Gibbs Free Energy (\(\Delta G\)) is a concept in thermodynamics that helps us determine the spontaneity of a reaction. It reflects the balance of enthalpy (heat content) and entropy (disorder) at constant temperature and pressure.
This quantity tells us whether a reaction will proceed on its own without any external energy input.

• If \(\Delta G < 0\), the reaction is spontaneous and will proceed forward.
• If \(\Delta G = 0\), the reaction is at equilibrium, with no net change.
• If \(\Delta G > 0\), the reaction is non-spontaneous as written.

In our problem, we used the relationship \(\Delta G^{\circ} = \Delta H^{\circ} - T \Delta S^{\circ}\). Calculating \(\Delta G^{\circ}\) enabled us to find the equilibrium constant, giving us insight into the reaction's favorability.

Enthalpy and Entropy

Enthalpy (\(\Delta H\)) and Entropy (\(\Delta S\)) are two fundamental concepts in thermodynamics helping describe the energy landscape of chemical reactions.
Enthalpy refers to the total heat content in a system and reflects the energy needed to break and form bonds during a reaction.
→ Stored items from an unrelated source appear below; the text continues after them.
Compound & Symmetry & System & Method & Remark & Result \\
\hline
MoW$_{3}$Nb & Fmm2, #42 & - & r²SCAN & - & a 3.184 Å; lattice parameter b 4.508 Å; unit-cell parameter c 22.63 Å; mass density 15.14 g/cm³; mean distance to the closest neighbouring atom 2.735 Å; minimum first-shell coordination distance d$_{min}$ of Mo 2.726 Å \\
PdCo$_{2}$Fe$_{9}$ & P4/mmm, #123 & - & GGA-PBEsol & - & average DOS within approximately ±0.4 eV of the Fermi level 0.810 states/eV per atom; spin polarisation in the vicinity of the Fermi level -24.82 %; largest single-site spin moment (m$_{max}$) 2.658 μ_B; magnetocrystalline anisotropy energy (MAE, easy axis positive) 0.005 meV/atom; magneto-crystalline anisotropy energy (MAE) per volume (positive values favour an easy axis) 0.075 MJ/m³; element-resolved orbital moment for the most magnetic element 0.050 μ_B \\
C4HN5 & P21/c & +0.8% biaxial strain in the (010) plane & r2SCAN+D3(BJ) & - & largest N–ligand distance in the first coordination shell 1.339 Å \\
Al$_{2}$Pt$_{2}$Lu & P4/nmm, #129 & +2% uniaxial strain along [110] & LDA & - & average DOS within approximately ±0.2 eV of the Fermi level 0.500 states/eV per atom \\
ordered CaCd$_{0.5}$Zn$_{0.5}$Se$_{2}$ & Fmm2, #42 & - & GGA-PBEsol & - & median energy of optical excitations 4.985 eV \\
ZrAgPO$_{5}$ & C2/c, #15 & - & r²SCAN & - & cell volume per atom 13 Å^3/atom \\
AlTl$_{2}$Mn$_{5}$ & I4/mmm, #139 & - & vdW-DF-cx & not the ground state & calculated band-gap energy 0.0 eV \\
SnSeO5 & C2/c & - & OFR2 & - & calculated band-gap energy 2.0 eV \\
SnPt$_{6}$Ti & P4/mmm, #123 & - & TM & - & ΔH$_{f}$ -0.7 eV atom⁻¹ \\
InGaSSe & P3m1 & - & rev-vdW-DF2 & - & isotropic shear modulus μ (Hill approximation) 16.53 GPa; E$_{VRH}$ 41.56 GPa; second-order elastic constant C$_{11}$ 77.65 GPa; second-order elastic constant C$_{12}$ 20.95 GPa; second-order elastic constant C$_{13}$ 13.58 GPa \\
HgSb$_{2}$SeSCl$_{2}$ & Cm, #8 & - & r2SCANh & - & lowest photon energy hν with α ≥ 10 μm⁻¹ 1.934 eV; optical reflectance for 589 nm light 37.16 %; optical constant n at 589 nm 3.934; extinction coefficient κ (λ = 589 nm) 0.836; optical constant n at 193 nm 1.126; extinction coefficient κ (λ = 193 nm) 2.094 \\
Cu$_{2}$AgBa & R-3m, #166 & - & GGA-PBEsol & - & average DOS within approximately ±0.2 eV of the Fermi level 0.449 states/eV per atom; Fermi-surface average of v$_{F}$ 5.180 10⁵ m/s \\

Computed values

TiRuAgAl [F$\bar{4}$3m] was studied in r2SCAN+rVV10, where its density of states within about 0.2 eV of the Fermi level equals 0.679 states/eV per atom and its mean Fermi velocity equals 4.030 10⁵ m/s.
Li$_2$MnV$_3$O$_8$ [R3m] was studied in RPBE (remark: doubtful: it includes the strain energy of another functional's geometry), where its formation energy equals -2.01 eV per atom.
Al$_6$AsP$_2$Sb$_3$ [Cm] (+1.6% uniaxial strain along [001]) was studied in PET-OMAD-S (machine-learned potential), where its energy relative to the unstrained cell equals 1.710 meV/atom and its uniaxial stress, positive in tension equals 1.373 GPa.
Y$_2$ScInN$_4$ [C2/m] was studied in PW91, where its calculated smallest direct gap equals 1.457 eV.
Within PET-OMAD-S (machine-learned potential), CsKI$_2$ [R$\bar{3}$m] (at 2 GPa) is found to have a bulk modulus of 20 GPa.
Within DFT (PBE), Mg$_2$SnGeO$_6$ [R3] is found to have a hole mass (harmonic mean over directions) of 2.086 m_e.
Zr3InN4 [Pm-3m] was studied in SevenNet-l3i5 (machine-learned potential) (remark: without LO-TO splitting), where its highest zone-center phonon frequency equals 412 cm⁻¹.
Be$_2$YN$_2$Cl [P$\bar{6}$m2] was studied in GW (G0W0 from LDA), where its calculated smallest direct gap equals 3.390 eV.
Within DFT (LDA), B2 TiOs is found to have a density of states within about 0.2 eV of the Fermi level of 0.205 states/eV per atom, a mean Fermi velocity of 7.842 10⁵ m/s, a shear modulus (Hill average) of 145.4 GPa, a Young's modulus (Hill average) of 372.3 GPa, an elastic constant C11 of 516.6 GPa and an elastic constant C12 of 165.0 GPa.
B2 ScRu [Pm$\bar{3}$m] was studied in PET-MAD-S 1.6 (machine-learned potential), where its volume equals 16.3 Å³ per atom. In the lab, ScRu (Pm-3m) shows a volume of 16.43 Å³/atom (diffraction).
HfTaMoC$_3$ [P$\bar{3}$m1] (at 5 GPa) was studied in MACE-MPA-0 (machine-learned potential), where its volume equals 11.3 Å³ per atom.
YSc$_2$N$_3$ [P4/mmm] was studied in DFT (PBEsol) (remark: doubtful: it includes the strain energy of another functional's geometry), where its formation energy equals -1.93 eV per atom.
epsilon-FeSi [P213] was studied in DFT (r2SCAN) (remark: without LO-TO splitting), where its highest zone-center phonon frequency equals 486 cm⁻¹. Measurements on it find a highest zone-centre phonon of 466 cm⁻¹ (cubic, single crystal, 20 K, infrared reflectivity with Kramers-Kronig analysis).
TiMo$_3$N$_4$ [P$\bar{6}$m2] (+3% biaxial strain in the (11-20) plane, other dimensions held) was studied in DFT (r2SCAN), where its density of states within about 0.2 eV of the Fermi level equals 0.430 states/eV per atom, its energy relative to the unstrained cell equals 43.88 meV/atom and its mean in-plane stress, positive in tension equals 22.16 GPa.
Within PET-OMat-S (machine-learned potential), TiMoN2 [P3m1] (-3% biaxial strain in the (0001) plane) is found to have an energy relative to the unstrained cell of 35.80 meV/atom and a mean in-plane stress, positive in tension of -20.54 GPa.
Ca2RuNbO6 [P4/mmm] was studied in DFT (PBE), where its volume equals 12.5 Å³ per atom.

First-principles data

Calculations on Pd6LaTe2(100) surface (I4mm, No. 107) (slab thickness = 4.1 Å) with r2SCAN meta-GGA yield a mean distance to the nearest neighbour of 2.683 Å, a distance between the film's outermost nuclei of 3.436 Å and a shortest distance between two atoms of 2.612 Å.

Calculations on the (100) surface of YNbSi (P4/nmm) (11.9 Å film) with r2SCAN meta-GGA yield a mean distance to the nearest neighbour of 2.762 Å, a distance between the film's outermost nuclei of 10.05 Å and a shortest distance between two atoms of 2.638 Å.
Computed values

[DFT (r2SCAN)] Nb3N2 [R-3c]: principal EFG component Vzz at the Nb site = 4.91 ×10²¹ V/m², quadrupole asymmetry parameter for niobium = 0.54, magnitude of the Nb quadrupole coupling constant = 38.0 MHz, Nb NQR frequency ν_NQR (highest line) = 6.18 MHz, principal EFG component Vzz at the N site = -0.14 ×10²¹ V/m², quadrupole asymmetry parameter for nitrogen = 0.00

Calculated properties

crystal, symmetry, case, method, remark, result, experimental value
Mg2SbBr, R-3m, -, MACE-MPA-0 (machine-learned potential), without LO-TO splitting, maximum zone-center phonon frequency (no LO-TO splitting) 232 1/cm, -
CaZnCl4, -, 2D sheet, r2SCAN, -, valence band maximum below the vacuum level 8.34 eV, -
Ta2Nb2CN3, I4/mmm, +3% (001) biaxial strain, r2SCAN, -, cell volume per atom 11.4 A^3/atom, -
BaB2S4, Cc, -, PBEsol, -, smallest first-neighbour distance of barium 3.181 Å; distance from Ba to its farthest first-shell neighbor 3.401 Å, -
MoVS2Se2, P-6m2, +0.75% (0001) biaxial strain, LDA, -, electronic density of states near the Fermi level (within about 0.2 eV) 0.460 states/eV per atom; spin polarisation of the electronic states near the Fermi level -36.98 %; highest spin moment of any atom 0.568 Bohr magnetons, -
SmNiO3, Pnma, -, PBE+U, -, cell length a 5.577 Å; lattice parameter b 7.637 Å; unit cell dimension c 5.334 Å, "a = 3.796 Å (perovskite, 298 K, mean pseudocubic parameter, unstrained, on the paper's own axes)"
B2 AuZn, Pm-3m, "+2% biaxial strain in the (001) plane, other dimensions held", PBE, -, mean nearest-neighbour distance 2.799 Å; smallest first-neighbour distance of zinc 2.799 Å; distance from Zn to its farthest first-shell neighbor 2.799 Å, -
IrCoNi2Si4, Pm, -1.2% (001) biaxial strain, PBEsol, -, electronic density of states near the Fermi level (within about 0.2 eV) 0.344 states/eV per atom; strain energy per atom 3.795 meV per atom; ⟨σ∥⟩ (tension positive) -4.026 GPa, -
Sc2InGaAl2N6, C2, -, LDA, -, calculated bandgap energy 1.92 eV, -
VNbO4, Imm2, -, SevenNet-0 (machine-learned potential), doubtful: it relaxed to a cell whose proportions differ from the given one's by over 8%, cell volume per atom 18.9 A^3/atom, -
Ti3VO8, Cmmm, +1.2% (100) biaxial strain, MACE-MPA-0 (machine-learned potential), -, strain energy per atom 4.837 meV per atom; ⟨σ∥⟩ (tension positive) 5.933 GPa, -
InGa2Al3P6, Pm, +1.5% (010) biaxial strain, PET-OMat-S (machine-learned potential), -, cell volume per atom 22.2 A^3/atom, -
DFT results

| formula | space group | system | observed | method | remark | WF [eV] |
|---|---|---|---|---|---|---|
| CuSnO2 | P4mm | sheet, 3 layers | - | PBE+D3(BJ) | doubtful | 5.2 |
| VOCl | - | Se substituting for Cl in a sheet, 12.5% Se | - | LDA | - | 5.1 |
| 3R-NbSe2 | R3m, no. 160 | 2D sheet, layer number N = 1 | NbSe2 (P63/mmc): work function 5.9 eV | LDA | - | 5.8 |
| ScTeI | - | antimony incorporated on the tellurium sublattice in a sheet, with 25% antimony | - | WC | doubtful | 5.5 |
| orthorhombic LaAg2 | Imma, no. 74 | (1 1 0)-oriented surface, 10.0-Å-thick slab | - | PBE | - | 3.3 |
| Au3Cu | Pm-3m | (111) surface, 4.6 Å film | - | PBE | doubtful: the k-mesh, or the interpolation on it, may be too coarse | 5.2 |
| Ta2BP | - | (11-20) film, about 8 Å thick (on the ordered crystal's own axes) | - | r2SCAN+SOC | - | 4.4 |
| tetragonal TiWRu2 | P4/mmm, no. 123 | (1 1 0)-oriented surface, 8.4-Å-thick slab | - | r2SCAN | - | 4.7 |
| rhombohedral MgZrSb2 | R-3m, no. 166 | (11-20)-oriented surface, 6.0-Å-thick slab | - | PBE | - | 4.2 |
| tetragonal NbO2 | I4_1/a, no. 88 | (1 1 0)-oriented surface, 10.3-Å-thick slab | - | PBE | - | 3.8 |
| rock-salt TaC | - | (0 0 1)-oriented surface, 4.5-Å-thick slab | work function 4.3 eV ((001) face, experiment quoted from Aizawa) | LDA | - | 3.5 |
| orthorhombic WGeSi | Cmcm, no. 63 | (0 1 0)-oriented surface, 12.1-Å-thick slab | - | PW91 | doubtful | 4.2 |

## tetragonal Ir2TiCaSi in I-4m2
DFT-r2SCAN results
mean imaginary part of the interband dielectric function from 800 to 2500 nm: 24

AlSr₂H₄I₃ (No. 4)
functional: r2SCAN+rVV10
E_form: -1.00 eV per atom

PtRh₂Re (No. 99)
functional: DFT-r2SCAN
E_form: -0.07 eV per atom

DFT results

According to DD-RSH-CAM, N on O's site in beta-TaON (P21/c) (remark: further charges may be stable) has a charge-state transition level (3+/-) referenced to the VBM of 1.22 eV and a charge-state transition level (3+/-) under the CBM of 2.16 eV.
According to r2SCAN, the (110) facet of BaBi$_{2}$Nb$_{2}$O$_{9}$ (I4/mmm, No. 139) (top layer half a plane of O, then BaBi$_{2}$Nb$_{2}$O$_{3}$, from the bulk band edges) has a valence band maximum below the vacuum level of 6.45 eV.
According to HSE06, interstitial H diffusion in orthorhombic N$_{2}$OSi$_{2}$ (q = +1) has a ΔE$_{m}$ ([0 0 1] direction) of 1.59 eV.
At the r2SCAN level, a neutral Ca vacancy in Ca2Ti3O8 (C2/m) (Ca-rich) shows a formation energy of 10.34 eV.
According to HSE06, interstitial H in BaZn3Sn4O12 (Im-3) has a charge-state transition level (+/0) referenced to the VBM of 2.95 eV and a charge-state transition level (+/0) under the CBM of 0.00 eV.
According to r2SCAN+rVV10, the (001) facet of HgIn$_{4}$SeTe$_{2}$ (P2/m, No. 10) (top layer HgTe, then 2 In and, on the other side, top layer 2 In, then TeSe) has an average surface energy of 0.50 J m-2 and a mean direction-averaged surface stress (tensile positive) of 0.4 N/m.
At the r2SCAN+U level, the (100) facet of Gd$_{5}$O$_{12}$V$_{2}$ (C2, No. 5) (top layer 2 Gd, then 4 O) shows a surface relaxation Δz of the outer Gd atoms (relative to the slab center, outward positive) of -0.25 Å.
At the r2SCAN level, the (001) facet of BaMg$_{2}$O$_{7}$Si$_{2}$ (C2/c, No. 15) (top layer MgO, then O, from the bulk band edges) shows an EA of 0.88 eV.
At the r2SCAN+rVV10 level, the (101) facet of Ba$_{4}$OP$_{2}$ (I4/mmm, No. 139) (top layer BaO, then Ba, from the bulk band edges) shows an EA of 1.33 eV.
According to r2SCAN, C on O's site next to S on O's site in beta-Ga2O3 (C2/m) (remark: C_O–S_O(+6) may not be converged; C_O–S_O(+4) may not be converged; the host may rearrange around C_O–S_O(+4); the host may rearrange around C_O–S_O(+6)) has a charge-state transition level (6+/4+) referenced to the VBM of 0.48 eV.
According to r2SCAN+rVV10, a neutral Tm vacancy in Tm2Te3 (Fddd) (site 16g at 0.12 0.12 0.38, Tm-rich) has a formation energy without structural relaxation of 6.47 eV.
At the PBE0 level, Mg on Si's site next to N on O's site in alpha-quartz SiO2 (P3221) (remark: Mg_Si–N_O can rearrange into a lower defect) shows a charge-state transition level (2+/+) referenced to the VBM of 2.36 eV, a charge-state transition level (+/0) referenced to the VBM of 2.76 eV, a charge-state transition level (0/-) referenced to the VBM of 3.88 eV and a charge-state transition level (-/2-) referenced to the VBM of 5.12 eV.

First-principles data

Task: estimate the PBEsol on r2SCAN+rVV10 geometries result for perovskite-phase BiAlO₃ (unstressed R3c structure, pseudo-cubic axes ordered a ≤ b ≤ c) (remark: not checked against measurements).
Answer: a-axis Born effective charge averaged over the Bi atoms 4.99 e, average Born dynamical charge of Bi along b 4.99 e, average c-axis Born charge of bismuth 4.99 e, a-axis Born effective charge averaged over the Al atoms 2.99 e, average Born dynamical charge of Al along b 2.99 e and average c-axis Born charge of aluminum 2.99 e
Task: estimate the PBEsol result for YSc₂GaN₄ in R3m, No. 160.
Answer: directionally averaged hole effective mass (harmonic mean) 0.655 m0, polycrystalline shear modulus in the Voigt-Reuss-Hill approximation 102.2 GPa, Young's modulus (Voigt–Reuss–Hill average) 261.9 GPa, C11 369.3 GPa and C12 132.4 GPa

Task: estimate the MS-PBEl result for GaGeSe in R3̄m, No. 166 (remark: doubtful: the gap is so narrow that the bands may be crossed or inverted).
Answer: calculated energy band gap 0.14 eV

Q: What does SevenNet-l3i5 (machine-learned potential) give for AgSbF₄ in P4/mmm, No. 123?
A: The bulk elastic modulus is 67 GPa.

Q: What does r²SCAN give for InGa2BSb3P in Cm (+2% biaxial strain in the (010) plane, other dimensions held)?
A: The ⟨d_NN⟩ is 2.396 Å, the minimum first-shell distance around In is 2.581 Å and the longest In–neighbour distance in the first coordination sphere is 2.778 Å.

Q: What does LDA give for SnI2 in P3m1?
A: The softest optical mode frequency at q = 0 (negative if unstable) is 19.35 cm-1.

Q: What does HSE06 give for InGaAl₃N₅ in R3m, No. 160?
A: The calculated minimum direct band gap is 2.257 eV.

Task: estimate the SevenNet-l3i5 (machine-learned potential) result for wurtz-stannite Cu₂CdSiSe₄ (uniaxial strain ∥ [010]: +1%).
Answer: softest optical mode frequency at q = 0 (negative if unstable) 40.02 cm-1

Task: estimate the PBEsol result for SrScIr₄ in F4̄3m, No. 216.
Answer: isotropic Poisson ratio (VRH) 0.361, v_L (polycrystal) 4.441 km/s, isotropic aggregate V_S 2.072 km/s and Θ_D (elastic) 267.8 K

Calculated properties

[r2SCAN meta-GGA] AuGeS [Pmn21], at 300 K (remark: metallic, and in good metals electrons carry most of the heat; the lattice part leaves out scattering by electrons, so may be too high): grain-interior phonon thermal conductivity parallel to a at 100 nm grain size = 2.5 W m⁻¹ K⁻¹, b-axis κph within one 100 nm crystallite = 1.8 W m⁻¹ K⁻¹, κL along c in a single 100 nm grain = 2.6 W m⁻¹ K⁻¹
[r2SCAN meta-GGA] SrCaSn [Pnma], at 300 K: upper cut-off frequency enclosing 50% of the integrated spectral thermal conductivity κ(ω) = 44 cm⁻¹, upper cut-off frequency enclosing 90% of the integrated spectral thermal conductivity κ(ω) = 79 cm⁻¹
[r2SCAN meta-GGA] TbRhO3 [Pnma], at 600 K: grain-interior phonon thermal conductivity parallel to a at 100 nm grain size = 2.6 W m⁻¹ K⁻¹, b-axis κph within one 100 nm crystallite = 2.4 W m⁻¹ K⁻¹, κL along c in a single 100 nm grain = 2.1 W m⁻¹ K⁻¹
[r2SCAN meta-GGA] V₃Sb₂ [#12]: mean on-site interatomic force constant (IFC) for V = 138 N/m, mean on-site interatomic force constant (IFC) for Sb = 143 N/m
[r2SCAN meta-GGA] La₂NHTe [#119], at a temperature of 600 K: frequency ω at which the normalized cumulative κL of 100 nm grains reaches 50% = 66 cm⁻¹, frequency ω at which the normalized cumulative κL of 100 nm grains reaches 90% = 140 cm⁻¹
[r2SCAN meta-GGA] Sr₂CuF₆ [#64]: vibrational free energy at 50 K = 43 meV/atom, vibrational free energy at 100 K = 41 meV/atom, vibrational free energy at 200 K = 27 meV/atom, vibrational free energy at 298 K = 3 meV/atom, vibrational free energy at 600 K = -111 meV/atom, vibrational free energy at 1000 K = -319 meV/atom
[r2SCAN meta-GGA] YTiGe [#139]: 298 K rms displacement ⟨u_c²⟩^(1/2) of yttrium atoms = 0.074 Å, u_rms of Y perpendicular to c at 298 K = 0.076 Å, 298 K rms displacement ⟨u_c²⟩^(1/2) of titanium atoms = 0.071 Å, u_rms of Ti perpendicular to c at 298 K = 0.086 Å, 298 K rms displacement ⟨u_c²⟩^(1/2) of germanium atoms = 0.077 Å, u_rms of Ge perpendicular to c at 298 K = 0.075 Å
[r2SCAN+rVV10] BaCa₂Sb₂ [#164]: one-dimensional rms displacement of Ba atoms at 0 K = 0.043 Å, one-dimensional rms displacement of Ca atoms at 0 K = 0.055 Å, one-dimensional rms displacement of Sb atoms at 0 K = 0.042 Å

Calculations on ordered Ba2Si0.5Ge0.5O4 (space group Pmn21) (at 8 GPa) with HSE06 hybrid DFT yield a calculated direct gap Eg,dir of 6.676 eV.

Calculations on Fr2Li3I2Br3 (space group C2/m) with HSE06 hybrid DFT yield a calculated direct gap Eg,dir of 4.992 eV.

Calculations on Al4NAs2Sb (space group I-42m) (at 0.5 GPa) with HSE06 hybrid DFT yield a calculated direct gap Eg,dir of 1.702 eV.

• A positive \(\Delta H\) means the reaction absorbs energy (endothermic).
• A negative \(\Delta H\) indicates the release of energy (exothermic).

Entropy, on the other hand, measures the degree of randomness or disorder in a system.

• A positive \(\Delta S\) reflects an increase in disorder.
• A negative \(\Delta S\) suggests a decrease in disorder.

In our exercise, \(\Delta H^{\circ} = 150\)cal/mol indicates some heat absorption, while \(\Delta S^{\circ} = 4.4\)cal/mol/K suggests an increase in disorder. These values help inform the calculation of \(\Delta G^{\circ}\) and determine the equilibrium position of the reaction.